Baroda, 1997. I’m eight, maybe nine, and the only room with an open TV is Dadu’s. He comes home from work around four, when the sun turns everything slow and sticky. I’m already there, cross-legged on his bed, knife in hand, turning apples into wedges.


My snack ritual is precise: squeeze half a lime over the slices, dusted with salt and a bit too much chilli – tart, sweet, a little dangerous.


Dadu steps in, kicks off his shoes, unbuttons his sleeves—on his way to change into his evening kurta-pyjama—and raises an eyebrow.


“ये क्या कर रहे हो?” (“Yeh kya kar rahe ho?” / “What are you up to?”)


“It's not bad Dadu! एक try करिए?” (“Want to give it a try?”) I grin, spearing a slice on the knife tip.

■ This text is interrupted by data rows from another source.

Output of a DFT surrogate (not simulated directly).

When a fcc Pd(110) contact to perovskite GdGaO₃(001) is calculated with ML-r2SCAN+rVV10 with HSE06 band edges (remark: this method failed a lab check; 4f levels left out), the electron barrier is 3.30 eV.
When a cubic VH₂(111) contact to columbite CaNb₂O₆(110) is calculated with ML-r2SCAN+rVV10 with HSE06 band edges (remark: this method failed a lab check), the electron barrier is 1.22 eV.
When a TiSi₂(010) [Fddd] contact to cubic CdS(110) is calculated with ML-r2SCAN+rVV10 with HSE06 band edges (remark: this method failed a lab check), the electron barrier is 0.09 eV.
When a cubic Mo₃Ga(100) contact to α-GaGeTe(0001), lattice match 2 is calculated with ML-r2SCAN+rVV10 with HSE06 band edges (remark: this method failed a lab check), the electron barrier is 0.53 eV.
We ran ML-r2SCAN+rVV10 with HSE06 band edges on a cubic HoTe(100) contact to hexagonal LiO(101̄0) (remark: this method failed a lab check; 4f levels left out) and found that its electron barrier is 2.09 eV.
When a hexagonal Dy(101̄0) contact to cubic BaSnO₃(110), lattice match 2 is calculated with ML-r2SCAN+rVV10 with HSE06 band edges (remark: this method failed a lab check; 4f levels left out), the electron barrier is -0.87 eV.
When Fm-3m NiSi2(110) on F-43m GaSb(100) is calculated with ML-r2SCAN+rVV10 with HSE06 band edges (remark: this method failed a lab check), the electron barrier is 0.62 eV.
We ran ML-r2SCAN+rVV10 with HSE06 band edges on a hexagonal Sc₅Ge₃(101̄0) contact to orthorhombic MoO₃(100) (remark: this method failed a lab check) and found that its electron barrier is 0.23 eV.
When a CrB-type TaB(111) contact to tetragonal SnO(001) is calculated with ML-r2SCAN+rVV10 with HSE06 band edges (remark: this method failed a lab check), the electron barrier is -0.16 eV.
We ran ML-r2SCAN+rVV10 with HSE06 band edges on a fcc Au(100) contact to cubic MgAl₂O₄(110) (remark: this method failed a lab check) and found that its electron barrier is 3.89 eV.
We ran ML-r2SCAN+rVV10 with HSE06 band edges on a hexagonal ZrNi₃(101̄1) contact to trirutile ZnSb₂O₆(100) (remark: this method failed a lab check) and found that its electron barrier is -0.54 eV.
When a tetragonal Nb₄N₅(100) contact to rhombohedral RbErS₂(101̄4) is calculated with ML-r2SCAN+rVV10 with HSE06 band edges (remark: this method failed a lab check; 4f levels left out), the electron barrier is 0.73 eV.
We ran ML-r2SCAN+rVV10 with HSE06 band edges on a L12 CuAu₃(110) contact to cubic AlP(110) (remark: this method failed a lab check) and found that its electron barrier is 0.94 eV.
We ran ML-r2SCAN+rVV10 with HSE06 band edges on a MAX-phase Ti₂AlN(0001) contact to cubic SiGe(110) (remark: this method failed a lab check) and found that its electron barrier is 0.61 eV.
We ran ML-r2SCAN+rVV10 with HSE06 band edges on an α-Ga(001) contact to spinel ZnCr₂O₄(111) (remark: this method failed a lab check) and found that its electron barrier is 1.99 eV.
We ran ML-r2SCAN+rVV10 with HSE06 band edges on a cubic YB₆(111) contact to orthorhombic SrSi₆N₈(010) (remark: this method failed a lab check) and found that its electron barrier is 2.25 eV.
We ran ML-r2SCAN+rVV10 with HSE06 band edges on Fm-3m Au(111) on Pna21 MgSiN2(100) (remark: this method failed a lab check) and found that its electron barrier is 3.54 eV.
When a cubic Cu₃Au(110) contact to cubic SiC₂N₄(111) is calculated with ML-r2SCAN+rVV10 with HSE06 band edges (remark: this method failed a lab check), the electron barrier is 2.93 eV.
We ran ML-r2SCAN+rVV10 with HSE06 band edges on a hexagonal SrPd₅(101̄0) contact to tetragonal AgGaSe₂(110) (remark: this method failed a lab check) and found that its electron barrier is 0.31 eV.
When a hexagonal Ti₂GaC(0001) contact to cubic Na₂S(110), lattice match 3 is calculated with ML-r2SCAN+rVV10 with HSE06 band edges (remark: this method failed a lab check), the electron barrier is 0.03 eV.
When a tetragonal NbAs(001) contact to orthorhombic SrSnO₃(001) is calculated with ML-r2SCAN+rVV10 with HSE06 band edges (remark: this method failed a lab check), the electron barrier is -0.15 eV.
We ran ML-r2SCAN+rVV10 with HSE06 band edges on a cubic HoTe(100) contact to orthorhombic MgB₄(101) (remark: this method failed a lab check; 4f levels left out) and found that its electron barrier is 0.79 eV.
When a cubic DyH₂(111) contact to tetragonal ZrO₂(101) is calculated with ML-r2SCAN+rVV10 with HSE06 band edges (remark: this method failed a lab check; 4f levels left out), the electron barrier is 0.92 eV.
When a rhombohedral Sb(0001) contact to ilmenite-type CaSnO₃(0001) is calculated with ML-r2SCAN+rVV10 with HSE06 band edges (remark: this method failed a lab check), the electron barrier is 2.78 eV.
We ran ML-r2SCAN+rVV10 with HSE06 band edges on a tetragonal MnGa(110) contact to cubic Sc₂O₃(110) (remark: this method failed a lab check) and found that its electron barrier is 1.84 eV.
When a hexagonal Ru₇B₃(0001) contact to monoclinic HfS₃(001) is calculated with ML-r2SCAN+rVV10 with HSE06 band edges (remark: this method failed a lab check), the electron barrier is 0.21 eV.
We ran ML-r2SCAN+rVV10 with HSE06 band edges on P-3m1 SiTe2(0001) on Fm-3m Cs2ZrCl6(111) (remark: this method failed a lab check) and found that its electron barrier is 2.11 eV.
When a rhombohedral Sb(0001) contact to orthorhombic MgSiN₂(010) is calculated with ML-r2SCAN+rVV10 with HSE06 band edges (remark: this method failed a lab check), the electron barrier is 3.16 eV.
We ran ML-r2SCAN+rVV10 with HSE06 band edges on a fcc Ag(100) contact to wurtz-stannite Cu₂HgSiS₄(010) (remark: this method failed a lab check) and found that its electron barrier is 0.37 eV.
When a cubic Ir(100) contact to tetragonal LaOF(100), lattice match 4 is calculated with ML-r2SCAN+rVV10 with HSE06 band edges (remark: this method failed a lab check), the electron barrier is 3.53 eV.
We ran ML-r2SCAN+rVV10 with HSE06 band edges on a β-W(110) contact to trigonal CaMg₂As₂(0001) (remark: this method failed a lab check) and found that its electron barrier is 0.58 eV.
We ran ML-r2SCAN+rVV10 with HSE06 band edges on a hexagonal NiSb(0001) contact to zircon-type GdVO₄(110) (remark: this method failed a lab check; 4f levels left out) and found that its electron barrier is 0.50 eV.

He’s sixty, world-travelled, iron-willed—and, famously, hates apples. But he humours me, bites down, and pauses. In an amused, disbelieving tone he says: “सेब का कुछ स्वाद ही नहीं रहा!” he chuckles, “पर बुरा भी नहीं है.” (“Seb ka kuch swaad hi nahin raha—par bura bhi nahin hai.” / “There’s no apple taste left at all—but it’s not bad.”)


We finish the plate together. From that afternoon until he passed in 2015, Dadu ate every apple the same way: lime first, salt kick, suck the juice, spit the pulp. It looked ridiculous; it was completely him.


Dadu & Prateek
Dadu & Prateek

In the ledger of his life—Rockefeller meetings, presidents, palatial boardrooms—this tiny column is mine. He shaped the world I step into; I changed one small thing he put into it.


That tiny ritual is mine to keep—one small way I left my mark on the man who left such a giant one on me.